The external network 202 enables the minicores 201 to communicate with each other. For example, data generated by one of the minicores 201 (e.g., MC#0) may be delivered to another one of the minicores 201 (e.g., MC#3) through the external network 202.
A configuration of the external network 202, e.g., a connection state between the minicores 201, may vary based on configuration information. For example, the configuration of the external network 202 may vary based on the configuration information stored in a memory, e.g., the configuration memory 113 of FIG. 1.
The minicores 201 may include the same or different computing powers. For example, one of the minicores 201 (e.g., MC#0) may perform operations A, B, C and D, and another one of the minicores 201 (e.g., MC#2) may perform operations A, C and E. The minicores 201 may be configured to perform at least one same operation. Two or more of the minicores 201 (e.g., MC# 0 and MC#1) may be combined to perform the same operation based on a data type (16 bits, 32 bits, 64 bits, 128 bits, etc.) of an SIMD instruction.
In another example, each of the minicores 201 may include a local register file (not shown). Each of the minicores 201 may temporarily store data in the local register file.
In another example, the reconfigurable processor 200, namely, the processing unit 101, may operate as a CGA processor or a VLIW processor. For example, when the reconfigurable processor 200 operates as the CGA processor in a CGA mode, four of the minicores 201 (e.g., MC# 3 through MC#6) process a loop operation based on a CGA architecture. When the reconfigurable processor 200 operates as the VLIW processor in a VLIW mode, some of the minicores 201 (e.g., MC# 0 and MC#2) process an operation other than the loop operation based on a VLIW architecture.
FIG. 3 is a diagram illustrating an example of a minicore 300 of a reconfigurable processor.
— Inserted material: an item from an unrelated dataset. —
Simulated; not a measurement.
{"formula": "LaVO4", "space_group": "P2_1/c", "property": "the optical frequencies, with the atoms that move in each", "method": {"name": "lattice dynamics at Γ, starting from the crystal as relaxed in RPBE", "program": "our DFT code", "run_in": "RPBE", "as_run": ["Our DFT code calculated the vibrations at Γ by perturbation theory in RPBE, for the relaxed crystal."], "in_general": "The harmonic frequencies at the zone centre of the primitive cell are calculated in the ground state's own method and magnetic order, for a metal or an insulator. They leave out the longitudinal shift, anharmonicity and the rest of the zone, so they can't show that a crystal is stable. Against 15 or more crystals' measurements, r²SCAN's and HSE06's highest frequency was typically 2 or 3% off, more if soft. Our DFT code gives the force constants, or VASP the forces on displaced atoms, from which our own scripts take them. The scripts impose the crystal's symmetry and the acoustic sum rule, and find the modes."}, "notes": ["Our DFT code calculated the vibrations at Γ by perturbation theory in RPBE, for the relaxed crystal."], "structure": {"cell": {"a": 6.826, "b": 7.413, "c": 8.585, "beta": 125.3}, "sites": [["La", "4e", 0.186, 0.1525, 0.2824], ["V", "4e", 0.3114, 0.6616, 0.1993], ["O", "4e", 0.1179, 0.6567, 0.6166], ["O", "4e", 0.1734, 0.0027, 0.7501], ["O", "4e", 0.3487, 0.5993, 0.0254], ["O", "4e", 0.3962, 0.2141, 0.1181]], "relaxed_in": "RPBE", "starting_structure": "a measured one from the Crystallography Open Database"}, "values": {"lowest_optical_vibration_at_Γ_in_cm⁻¹": 62, "highest_vibration_at_Γ_without_the_longitudinal_shift_in_cm⁻¹": 847}, "notes_on_the_results": {"notes": ["Optical vibrations at Γ in cm⁻¹, each with the element that has the largest share of its kinetic energy: 62 (85% La), 66 (75% La), 71 (81% La), 74 (62% La), 82 (85% La), 85 (87% La), 90 (84% La), 91 (90% La), 101 (52% La), 116 (80% O), 116 (45% La), 118 (50% O), 119 (51% La), 126 (40% O), 127 (60% O), 133 (48% O), 142 (73% O), 143 (84% O), 145 (43% La), 147 (41% O), 156 (75% O), 163 (64% O), 165 (56% O), 170 (79% O), 171 (83% O), 188 (82% O), 194 (88% O), 197 (60% O), 205 (94% O), 213 (87% O), 220 (80% O), 226 (95% O), 231 (96% O), 281 (86% O), 282 (95% O), 296 (86% O), 299 (95% O), 316 (93% O), 316 (87% O), 327 (87% O), 328 (95% O), 342 (94% O), 343 (95% O), 358 (96% O), 367 (84% O), 376 (89% O), 379 (90% O), 398 (80% O), 403 (91% O), 409 (74% O), 411 (92% O), 414 (78% O), 455 (80% O), 732 (65% O), 734 (64% O), 745 (63% O), 748 (65% O), 755 (67% O), 755 (64% O), 769 (68% O), 786 (69% O), 791 (68% O), 800 (75% O), 802 (69% O), 820 (98% O), 824 (84% O), 833 (88% O), 835 (98% O), 847 (79% O). In a polar crystal these are the transverse frequencies.", "Each element's frequency in cm⁻¹, if one of its atoms moved in every primitive cell, all in step, with the other atoms held, as a root mean square over sites and directions: La 109, V 491 and O 460. The root mean square of all the frequencies at Γ, with the three acoustic ones as zero, is 428 cm⁻¹."]}, "run_times": {"this_calculation": ["Our DFT code, RPBE DFPT Γ-point phonons with their ground state (24 atoms, 30 k-points): 41 s on 16 vCPUs (AMD EPYC)."]}}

Referring to FIG. 3, the minicore 300 includes two or more function units 301 and an internal network 303 that connects the function units 301 to each other. Each of the function units 301 may perform a scalar operation (e.g., SFU#0) or a vector operation (e.g., VFU#0).
In more detail, the function units 301 included in the minicore 300 may perform different operations, respectively. That is, not all operations of an application are processed by one of the function units 301. Instead, the operations of the application are distributed to the respective function units 301. In addition, the function units 301 configured in the minicore 300 can perform almost all or all of the operations of the application.
For example, operations A, B, C and D may be distributed to and processed by four of the function units 301 (e.g., VFU# 0 through VFU#3), respectively. These four of the function units 301 (e.g., VFU# 0 through VFU#3) may form the minicore 300 to process all operations of an application. However, this is merely an example, and the function units 301 can be configured to execute various operations.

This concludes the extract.